His [Tarzan's] life among these fierce apes had been happy; for his recollection held no other life, nor did he know that there existed within the universe aught else than his little forest and the wild jungle animals with which he was familiar.

He was nearly ten before he commenced to realize that a great difference existed between himself and his fellows. His little body, burned brown by exposure, suddenly caused him feelings of intense shame, for he realized that it was entirely hairless, like some low snake, or other reptile.

He attempted to obviate this by plastering himself from head to foot with mud, but this dried and fell off. Besides it felt so uncomfortable that he quickly decided that he preferred the shame to the discomfort.
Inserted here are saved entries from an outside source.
Relaxed point defects in AgO15Sc6Ga3Au2 (P-6m2)

Each is one defect in a periodic cell, named by the atoms that it adds and removes. Nearby atoms may have rearranged, and its site needn't be the most stable one. Unless it was free, the lattice is the bulk crystal's, which may come from another functional.

O in place of one Sc atom (Ag9Au18Ga27O136Sc53, charge -1), loosely relaxed in r2SCAN:
243
Lattice="9.7847 0 0 4.8924 8.4738 0 0 0 36.0275" pbc="T T T"
Ag 4.859 4.619 0.02
Ag 8.248 4.722 -0.003
Ag 11.377 4.732 0.019
Ag 9.816 7.456 0.008
Ag 13.334 7.576 -0.002
O 6.911 7.311 1.817
O 9.748 2.094 1.914
O 3.314 1.889 2.035
O 6.467 1.864 2.048
O 4.847 4.62 2.1
O 8.221 4.694 2.067
O 11.401 4.722 2.095
O 13.133 7.445 2.111
O 9.884 7.474 2.072
Sc 6.567 5.657 2.905
O 14.304 7.855 2.939
Sc 1.563 2.676 2.992
Sc 8.176 2.757 3.013
Sc 8.106 8.447 2.973
Sc 6.525 0.028 3.122
Sc 4.902 2.786 3.213
Sc 3.187 5.482 3.154
Sc 9.772 5.635 3.168
O 4.842 6.739 3.781
O 4.873 0.831 4.115
O 1.858 1.017 4.137
O 3.18 3.703 4.123
O 9.79 3.664 4.133
O 6.563 3.83 4.076
O 8.111 6.612 4.091
O 11.452 6.619 4.117
O 7.8 1.156 4.23
O 4.895 2.817 5.878
O 3.335 5.671 5.912
O 9.774 5.659 5.914
O 9.742 0.01 5.952
Ga 1.608 0.929 5.974
Ga 4.873 0.928 6.028
Ga 8.121 0.974 6.036
Ga 6.493 3.817 6.014
Ga 9.779 3.776 6.043
O 6.409 5.728 5.972
Ga 8.116 6.58 6.024
Ga 3.272 3.761 6.069
Ga 11.424 6.571 6.058
O 11.415 2.831 6.295
O 8.124 2.89 6.321
Ga 4.855 6.681 6.255
O 8.146 8.449 6.297
O 11.38 8.439 6.309
O 1.513 0.886 8.003
O 8.219 0.909 8.013
O 4.869 1.065 8.002
O 3.334 3.828 8.017
O 6.401 3.835 8.004
O 9.78 3.882 8.019
O 8.135 6.485 8.006
O 11.418 6.478 8.014
O 4.851 6.633 8.135
Sc 3.23 -0.001 8.814
Sc 6.504 0.003 8.821
Sc 11.399 2.826 8.824
Sc 8.123 2.852 8.814
Sc 9.762 5.644 9.147
Sc 13.017 5.648 9.127
Sc 6.506 5.651 9.085
Sc 9.763 0.045 9.206
Sc 4.874 2.826 9.15
O 9.769 7.597 9.941
O 3.18 1.863 9.959
O 6.566 1.872 9.955
O 9.766 1.982 9.977
O 8.11 4.663 10.034
O 11.411 4.654 10.04
O 6.575 7.555 10.032
O 12.946 7.562 10.035
O 4.88 4.727 10.101
Au 3.197 1.842 12
Au 6.577 1.874 11.997
Au 9.77 1.951 12.013
Au 9.772 7.592 11.99
Au 8.1 4.661 12.068
Au 11.449 4.681 12.065
Au 4.883 4.754 12.12
Au 6.587 7.536 12.064
Au 12.963 7.519 12.061
O 9.76 7.593 14.048
O 3.216 1.831 14.056
O 6.585 1.872 14.054
O 9.758 1.941 14.065
O 8.087 4.666 14.112
O 11.489 4.707 14.103
O 6.588 7.5 14.108
O 12.997 7.467 14.099
O 4.874 4.791 14.15
Sc 4.89 2.82 14.874
Sc 9.777 5.653 14.876
Sc 14.672 8.47 14.878
Sc 6.514 0.001 15.061
Sc 11.411 2.82 15.058
Sc 3.261 0.003 15.186
Sc 8.15 2.818 15.195
Sc 6.521 5.649 15.187
Sc 13.037 5.649 15.254
O 1.539 0.931 16.068
O 8.209 0.873 16.066
O 4.921 1.028 16.063
O 3.314 3.672 16.079
O 6.428 3.711 16.084
O 9.817 3.849 16.069
O 8.246 6.54 16.08
O 11.304 6.585 16.077
O 4.905 6.71 16.094
O 3.261 0.007 17.848
O 13.042 5.646 17.818
O 8.158 2.825 17.85
O 6.526 5.648 17.886
O 6.523 0.005 17.981
Ga 1.629 0.945 18.01
Ga 4.895 0.943 18.009
Ga 8.152 0.942 18.011
O 11.413 2.824 18.004
Ga 3.257 3.76 18.016
Ga 6.526 3.763 18.025
Ga 9.787 3.766 18.011
Ga 4.891 6.592 18.03
Ga 8.156 6.596 18.024
Ga 11.411 6.596 18.015
O 9.784 0.006 18.272
O 4.892 2.823 18.272
O 9.785 5.649 18.272
O 4.862 0.849 19.971
O 1.723 0.96 19.973
O 8.085 1.011 19.972
O 9.751 3.678 19.973
O 3.199 3.843 19.97
O 6.614 3.808 19.968
O 4.875 6.489 19.965
O 11.513 6.612 19.969
O 8.069 6.65 19.968
Sc 9.782 0.001 20.777
Sc 4.889 2.824 20.777
Sc 9.781 5.648 20.777
Sc 11.412 2.824 21.016
Sc 11.412 8.473 21.028
Sc 3.257 0.002 21.108
Sc 8.153 2.823 21.109
Sc 6.52 5.647 21.063
Sc 13.041 5.647 21.116
O 9.803 1.817 21.955
O 3.309 1.936 21.957
O 6.451 1.903 21.956
O 4.905 4.638 21.966
O 11.345 4.723 21.958
O 8.208 4.755 21.966
O 9.798 7.463 21.955
O 6.452 7.555 21.964
O 13.098 7.582 21.959
Au 3.257 1.889 24
Au 6.519 1.869 23.997
Au 9.8 1.883 23.997
Au 4.904 4.705 24.006
Au 8.149 4.705 24.007
Au 11.416 4.696 24
Au 6.522 7.522 24.003
Au 9.796 7.531 23.997
Au 13.044 7.535 24.002
O 3.2 1.843 26.038
O 6.591 1.839 26.035
O 9.795 1.95 26.035
O 8.092 4.668 26.042
O 11.485 4.664 26.039
O 4.903 4.778 26.044
O 6.592 7.488 26.04
O 12.986 7.491 26.04
O 9.795 7.601 26.036
Sc 4.897 2.818 26.834
Sc 9.79 5.643 26.836
Sc 4.896 8.467 26.831
Sc 1.635 2.82 27.148
Sc 8.159 2.819 27.123
Sc 3.265 5.643 27.136
Sc 8.16 8.468 27.125
Sc 11.419 8.467 27.149
Sc 6.529 5.642 27.156
O 1.551 0.882 28.025
O 8.251 0.892 28.024
O 4.893 1.038 28.023
O 3.358 3.712 28.023
O 6.445 3.704 28.025
O 9.785 3.859 28.021
O 8.251 6.542 28.022
O 11.336 6.534 28.022
O 4.896 6.692 28.026
O 1.638 2.826 29.81
O 8.162 2.825 29.839
O 3.266 5.645 29.818
O 6.534 5.647 29.807
O 8.165 8.469 29.836
O 11.421 8.469 29.807
Ga 1.638 0.939 29.973
Ga 4.9 0.941 29.981
Ga 8.159 0.94 29.978
Ga 3.271 3.763 29.983
Ga 6.528 3.763 29.982
Ga 9.792 3.767 29.982
Ga 4.898 6.587 29.979
Ga 8.17 6.584 29.979
Ga 11.423 6.587 29.986
O 4.899 2.822 30.204
O 9.799 5.646 30.194
O 4.898 8.471 30.217
O 4.913 0.848 31.918
O 1.727 0.999 31.901
O 8.064 0.982 31.91
O 9.798 3.681 31.92
O 3.193 3.811 31.921
O 6.604 3.81 31.919
O 4.893 6.476 31.908
O 8.094 6.618 31.915
O 11.504 6.633 31.927
Sc 4.896 8.47 32.732
Sc 4.899 2.82 32.785
Sc 9.794 5.643 32.796
Sc 1.641 2.822 33.028
Sc 8.161 2.82 33.022
Sc 3.269 5.643 33.043
Sc 6.529 5.638 33.026
Sc 8.167 8.471 33.003
Sc 11.426 8.465 33.046
O 9.792 1.808 33.889
O 3.321 1.903 33.923
O 6.486 1.908 33.936
O 4.901 4.65 33.95
O 8.21 4.728 33.933
O 9.787 7.476 33.941
O 6.466 7.571 33.856
O 13.121 7.562 33.934
O 11.381 4.728 33.951
Ag 6.592 7.522 35.898
Ag 3.334 1.907 36.006
Ag 6.456 1.898 36.018
Ag 9.787 1.874 35.952

O in place of one Sc atom (Ag9Au18Ga27O136Sc53, charge -3), loosely relaxed in r2SCAN:
243
Lattice="9.7847 0 0 4.8924 8.4738 0 0 0 36.0275" pbc="T T T"
Ag 3.249 1.89 -0.001
Ag 6.528 1.881 -0.002
Ag 9.79 1.901 -0.003
Ag 4.9 4.721 0
Ag 8.141 4.712 0
Ag 11.42 4.704 -0.002
Ag 6.529 7.528 -0.002
Ag 13.033 7.538 -0.001
O 3.205 1.86 2.057
O 6.574 1.862 2.056
O 9.783 1.951 2.055
O 8.096 4.684 2.058
O 11.467 4.686 2.056
O 4.891 4.776 2.057
O 6.573 7.511 2.056
O 12.991 7.51 2.057
O 9.783 7.601 2.053
Sc 9.781 0.007 2.909
Sc 4.889 2.831 2.915
Sc 9.781 5.656 2.917
Sc 3.26 0.005 3.178
Sc 6.516 0.006 3.178
Sc 8.15 2.834 3.182
Sc 11.411 2.834 3.181
Sc 6.521 5.654 3.182
Sc 13.04 5.654 3.181
O 9.783 3.871 4.047
O 8.236 6.552 4.047
O 11.329 6.552 4.047
O 1.543 0.9 4.052
O 8.238 0.899 4.052
O 4.891 1.048 4.052
O 3.346 3.724 4.051
O 6.434 3.724 4.052
O 4.891 6.699 4.052
O 3.266 0.004 5.8
O 6.518 0.004 5.802
O 8.155 2.841 5.794
O 11.413 2.841 5.795
O 6.531 5.656 5.796
O 13.038 5.656 5.795
Ga 4.892 0.943 6.03
Ga 1.643 0.958 6.016
Ga 8.141 0.958 6.015
Ga 3.255 3.778 6.029
Ga 6.529 3.779 6.031
Ga 9.784 3.771 6.032
Ga 4.892 6.585 6.014
Ga 8.153 6.599 6.029
Ga 11.415 6.599 6.028
O 9.784 0.01 6.233
O 4.892 2.833 6.221
O 9.784 5.655 6.195
O 4.89 0.84 7.941
O 1.751 1.027 7.914
O 8.029 1.028 7.914
O 9.781 3.674 7.945
O 3.163 3.828 7.94
O 6.618 3.829 7.943
O 4.89 6.452 7.908
O 8.073 6.643 7.941
O 11.492 6.644 7.941
Sc 9.781 0.012 8.691
Sc 4.89 2.832 8.783
Sc 9.781 5.655 8.815
Sc 3.26 0.009 9.117
Sc 6.518 0.007 9.115
Sc 8.151 2.829 9.127
Sc 11.412 2.828 9.123
Sc 6.517 5.654 9.113
Sc 13.045 5.655 9.11
O 6.411 7.6 9.83
O 13.153 7.599 9.831
O 9.782 1.777 9.878
O 3.335 1.934 9.936
O 6.447 1.93 9.937
O 4.889 4.637 9.937
O 11.35 4.749 9.944
O 8.217 4.752 9.948
O 9.782 7.469 9.95
Au 9.777 1.908 11.937
Au 6.633 7.518 11.857
Au 12.936 7.524 11.858
Au 3.337 1.931 12.009
Au 6.451 1.928 12.012
Au 4.886 4.642 12.01
Au 8.227 4.744 12.033
Au 11.345 4.736 12.026
Au 9.78 7.476 12.045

In the higher land which his tribe frequented was a little lake, and it was here that Tarzan first saw his face in the clear, still waters of its bosom. It was on a sultry day of the dry season that he and one of his cousins had gone down to the bank to drink. As they leaned over, both little faces were mirrored on the placid pool; the fierce and terrible features of the ape beside those of the aristocratic scion of an old English house.

Tarzan was appalled. It had been bad enough to be hairless, but to own such a countenance! He wondered that the other apes could look at him at all.

That tiny slit of a mouth and those puny white teeth! How they looked beside the mighty lips and powerful fangs of his more fortunate brothers!

And the little pinched nose of his; so thin was it that it looked half starved. He turned red as he compared it with the beautiful broad nostrils of his companion. Such a generous nose! Why it spread half across his face! It certainly must be fine to be so handsome, thought poor little Tarzan.

But when he saw his own eyes; ah, that was the final blow -- a brown spot, a gray circle and then blank whiteness! Frightful! Not even the snakes had such hideous eyes as he.

So intent was he upon this personal appraisement of his features that he did not hear the parting of the tall grass behind him as a great body pushed itself stealthily through the jungle; nor did his companion, the ape, hear either, for he was drinking and the noise of his sucking lips and gurgles of satisfaction drowned the quiet approach of the intruder.

Define Each Word

  • obviate
  • sultry
  • placid
  • scion
  • gurgle

Write the Correct Word from the Vocabulary

  1. Paris Hilton, a _____________________ of the prominent Hilton family of hotel fame, had her own reality show.
  2. Teaching children good work and study habits early in elementary school may _________________________ the need for remedial classes later on.
  3. After eating lunch, the baby _________________________ with delight as her father rocked her on his shoulder.
  4. Before the invention of air conditioning, the ________________________ nature of Miami's weather discouraged people from living there.
  5. On weekends, jet skies and powerboats upset the calm, ___________________________ surface of Biscayne Bay.

Comprehension and Discussion: Answer Each Question in Complete Sentences

  1. Why does Tarzan cover himself with mud "from head to foot"?
  2. What attitude does Tarzan have about his physical features? What descriptive words express this attitude?